### What you need to do
In the records, find every line with the word "substituting" and copy it out.

BEGIN Information given

Relaxed structures: Sr2Pd5Au5

In Sr2Pd5Au5, one Au atom in 10 (12-fold site) was replaced by Ag or In. All runs used one cell of 24 atoms, in which the atoms and the lattice relaxed.

Sr2Pd5Au5 (Pmmm), relaxed in r2SCAN:
{"group": "Pmmm", "cell": {"a": 4.476, "b": 5.539, "c": 9.648}, "sites": [["Au", "1f", 0.5, 0.5, 0], ["Au", "2q", 0, 0, 0.3335], ["Au", "2r", 0, 0.5, 0.1738], ["Pd", "1d", 0.5, 0, 0.5], ["Pd", "4v", 0.5, 0.2493, 0.2513], ["Sr", "1a", 0, 0, 0], ["Sr", "1g", 0, 0.5, 0.5]]}

Sr2Pd5Au5 (Pmmm), relaxed in PBEsol:
{"group": "Pmmm", "cell": {"a": 4.452, "b": 5.472, "c": 9.54}, "sites": [["Au", "1f", 0.5, 0.5, 0], ["Au", "2q", 0, 0, 0.3333], ["Au", "2r", 0, 0.5, 0.1736], ["Pd", "1d", 0.5, 0, 0.5], ["Pd", "4v", 0.5, 0.2495, 0.2518], ["Sr", "1a", 0, 0, 0], ["Sr", "1g", 0, 0.5, 0.5]]}

Sr2Pd5Au5 (Pmmm), relaxed in HSE03:
{"group": "Pmmm", "cell": {"a": 4.478, "b": 5.58, "c": 9.688}, "sites": [["Au", "1f", 0.5, 0.5, 0], ["Au", "2q", 0, 0, 0.3336], ["Au", "2r", 0, 0.5, 0.1734], ["Pd", "1d", 0.5, 0, 0.5], ["Pd", "4v", 0.5, 0.249, 0.2503], ["Sr", "1a", 0, 0, 0], ["Sr", "1g", 0, 0.5, 0.5]]}

Sr2Pd5Au5 (Pmmm), relaxed in HSE06:
{"group": "Pmmm", "cell": {"a": 4.475, "b": 5.579, "c": 9.683}, "sites": [["Au", "1f", 0.5, 0.5, 0], ["Au", "2q", 0, 0, 0.3336], ["Au", "2r", 0, 0.5, 0.1734], ["Pd", "1d", 0.5, 0, 0.5], ["Pd", "4v", 0.5, 0.249, 0.2502], ["Sr", "1a", 0, 0, 0], ["Sr", "1g", 0, 0.5, 0.5]]}

Ag substituting for Au (12-fold site) in Sr2Pd5Au5 (Pmmm), 1 in 10, relaxed in r2SCAN:
{"group": "Fmm2", "cell": {"a": 8.951, "b": 11.081, "c": 19.29}, "sites": [["Ag", "4a", 0, 0, 0.8374], ["Au", "4a", 0, 0, 0.1625], ["Au", "4a", 0, 0, 0.3368], ["Au", "4a", 0, 0, 0.6646], ["Au", "8c", 0, 0.2456, 0.9162], ["Au", "8c", 0, 0.2497, 0.5829], ["Au", "8d", 0.2495, 0, 0.7505], ["Pd", "8b", 0.25, 0.25, 0.4998], ["Pd", "16e", 0.2482, 0.1253, 0.3755], ["Pd", "16e", 0.2496, 0.1254, 0.6246], ["Sr", "4a", 0, 0, 0.0012], ["Sr", "4a", 0, 0, 0.4999], ["Sr", "8c", 0, 0.248, 0.2492]]}

Ag substituting for Au (12-fold site) in Sr2Pd5Au5 (Pmmm), 1 in 10, relaxed in PBEsol:
{"group": "Fmm2", "cell": {"a": 8.904, "b": 10.945, "c": 19.068}, "sites": [["Ag", "4a", 0, 0, 0.8368], ["Au", "4a", 0, 0, 0.1625], ["Au", "4a", 0, 0, 0.3369], ["Au", "4a", 0, 0, 0.6646], ["Au", "8c", 0, 0.2468, 0.9163], ["Au", "8c", 0, 0.25, 0.0831], ["Au", "8d", 0.25, 0, 0.2504], ["Pd", "8b", 0.25, 0.25, 0.4998], ["Pd", "16e", 0.2487, 0.1252, 0.3758], ["Pd", "16e", 0.2495, 0.1253, 0.6243], ["Sr", "4a", 0, 0, 0.0007], ["Sr", "4a", 0, 0, 0.5001], ["Sr", "8c", 0, 0.2483, 0.2494]]}

Ag substituting for Au (12-fold site) in Sr2Pd5Au5 (Pmmm), 1 in 10, relaxed in HSE03:
{"group": "Fmm2", "cell": {"a": 8.962, "b": 11.164, "c": 19.369}, "sites": [["Ag", "4a", 0, 0, 0.837], ["Au", "4a", 0, 0, 0.1623], ["Au", "4a", 0, 0, 0.3368], ["Au", "4a", 0, 0, 0.6648], ["Au", "8c", 0, 0.2462, 0.9165], ["Au", "8c", 0, 0.25, 0.583], ["Au", "8d", 0.2497, 0, 0.2503], ["Pd", "8b", 0.25, 0.25, 0.4998], ["Pd", "16e", 0.2482, 0.1256, 0.375], ["Pd", "16e", 0.2495, 0.1256, 0.6251], ["Sr", "4a", 0, 0, 0.0011], ["Sr", "4a", 0, 0, 0.5001], ["Sr", "8c", 0, 0.2476, 0.2492]]}

Ag substituting for Au (12-fold site) in Sr2Pd5Au5 (Pmmm), 1 in 10, relaxed in HSE06:
{"group": "Fmm2", "cell": {"a": 8.955, "b": 11.161, "c": 19.359}, "sites": [["Ag", "4a", 0, 0, 0.837], ["Au", "4a", 0, 0, 0.1623], ["Au", "4a", 0, 0, 0.3368], ["Au", "4a", 0, 0, 0.6648], ["Au", "8c", 0, 0.2463, 0.9165], ["Au", "8c", 0, 0.25, 0.583], ["Au", "8d", 0.2497, 0, 0.2503], ["Pd", "8b", 0.25, 0.25, 0.4998], ["Pd", "16e", 0.2482, 0.1257, 0.3749], ["Pd", "16e", 0.2495, 0.1256, 0.6251], ["Sr", "4a", 0, 0, 0.0011], ["Sr", "4a", 0, 0, 0.5001], ["Sr", "8c", 0, 0.2476, 0.2492]]}

In substituting for Au (12-fold site) in Sr2Pd5Au5 (Pmmm), 1 in 10, relaxed in r2SCAN:
{"group": "Fmm2", "cell": {"a": 8.883, "b": 11.185, "c": 19.459}, "sites": [["Au", "4a", 0, 0, 0.1654], ["Au", "4a", 0, 0, 0.337], ["Au", "4a", 0, 0, 0.663], ["Au", "8c", 0, 0.2471, 0.5824], ["Au", "8c", 0, 0.2482, 0.9165], ["Au", "8d", 0.2459, 0, 0.7497], ["In", "4a", 0, 0, 0.8407], ["Pd", "8b", 0.25, 0.25, 0.4994], ["Pd", "16e", 0.2474, 0.1257, 0.8747], ["Pd", "16e", 0.2487, 0.1257, 0.1245], ["Sr", "4a", 0, 0, 0.0085], ["Sr", "4a", 0, 0, 0.4997], ["Sr", "8c", 0, 0.2428, 0.2462]]}

In substituting for Au (12-fold site) in Sr2Pd5Au5 (Pmmm), 1 in 10, relaxed in PBEsol:
{"group": "Fmm2", "cell": {"a": 8.832, "b": 11.06, "c": 19.24}, "sites": [["Au", "4a", 0, 0, 0.1647], ["Au", "4a", 0, 0, 0.3371], ["Au", "4a", 0, 0, 0.6634], ["Au", "8c", 0, 0.2476, 0.5825], ["Au", "8c", 0, 0.2489, 0.9168], ["Au", "8d", 0.2474, 0, 0.7496], ["In", "4a", 0, 0, 0.8398], ["Pd", "8b", 0.25, 0.25, 0.4996], ["Pd", "16e", 0.2478, 0.1258, 0.8751], ["Pd", "16e", 0.249, 0.1257, 0.1243], ["Sr", "4a", 0, 0, 0.0074], ["Sr", "4a", 0, 0, 0.5], ["Sr", "8c", 0, 0.2426, 0.2465]]}

In substituting for Au (12-fold site) in Sr2Pd5Au5 (Pmmm), 1 in 10, relaxed in HSE03:
{"group": "Fmm2", "cell": {"a": 8.9, "b": 11.252, "c": 19.523}, "sites": [["Au", "4a", 0, 0, 0.1658], ["Au", "4a", 0, 0, 0.3369], ["Au", "4a", 0, 0, 0.6634], ["Au", "8c", 0, 0.2471, 0.5823], ["Au", "8c", 0, 0.2499, 0.9164], ["Au", "8d", 0.2464, 0, 0.7497], ["In", "4a", 0, 0, 0.8404], ["Pd", "8b", 0.25, 0.25, 0.4994], ["Pd", "16e", 0.246, 0.1257, 0.8743], ["Pd", "16e", 0.2486, 0.1258, 0.1249], ["Sr", "4a", 0, 0, 0.0089], ["Sr", "4a", 0, 0, 0.5001], ["Sr", "8c", 0, 0.2425, 0.2459]]}

In substituting for Au (12-fold site) in Sr2Pd5Au5 (Pmmm), 1 in 10, relaxed in HSE06:
{"group": "Fmm2", "cell": {"a": 8.893, "b": 11.249, "c": 19.513}, "sites": [["Au", "4a", 0, 0, 0.1658], ["Au", "4a", 0, 0, 0.3369], ["Au", "4a", 0, 0, 0.6635], ["Au", "8c", 0, 0.2471, 0.5823], ["Au", "8c", 0, 0.2499, 0.4164], ["Au", "8d", 0.2464, 0, 0.7497], ["In", "4a", 0, 0, 0.8404], ["Pd", "8b", 0.25, 0.25, 0.4994], ["Pd", "16e", 0.2458, 0.1257, 0.8743], ["Pd", "16e", 0.2486, 0.1258, 0.125], ["Sr", "4a", 0, 0, 0.009], ["Sr", "4a", 0, 0, 0.5002], ["Sr", "8c", 0, 0.2425, 0.2459]]}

END Information given

### Solution to this exercise
Ag substituting for Au (12-fold site) in Sr2Pd5Au5 (Pmmm), 1 in 10, relaxed in r2SCAN:
Ag substituting for Au (12-fold site) in Sr2Pd5Au5 (Pmmm), 1 in 10, relaxed in PBEsol:
Ag substituting for Au (12-fold site) in Sr2Pd5Au5 (Pmmm), 1 in 10, relaxed in HSE03:
Ag substituting for Au (12-fold site) in Sr2Pd5Au5 (Pmmm), 1 in 10, relaxed in HSE06:
In substituting for Au (12-fold site) in Sr2Pd5Au5 (Pmmm), 1 in 10, relaxed in r2SCAN:
In substituting for Au (12-fold site) in Sr2Pd5Au5 (Pmmm), 1 in 10, relaxed in PBEsol:
In substituting for Au (12-fold site) in Sr2Pd5Au5 (Pmmm), 1 in 10, relaxed in HSE03:
In substituting for Au (12-fold site) in Sr2Pd5Au5 (Pmmm), 1 in 10, relaxed in HSE06:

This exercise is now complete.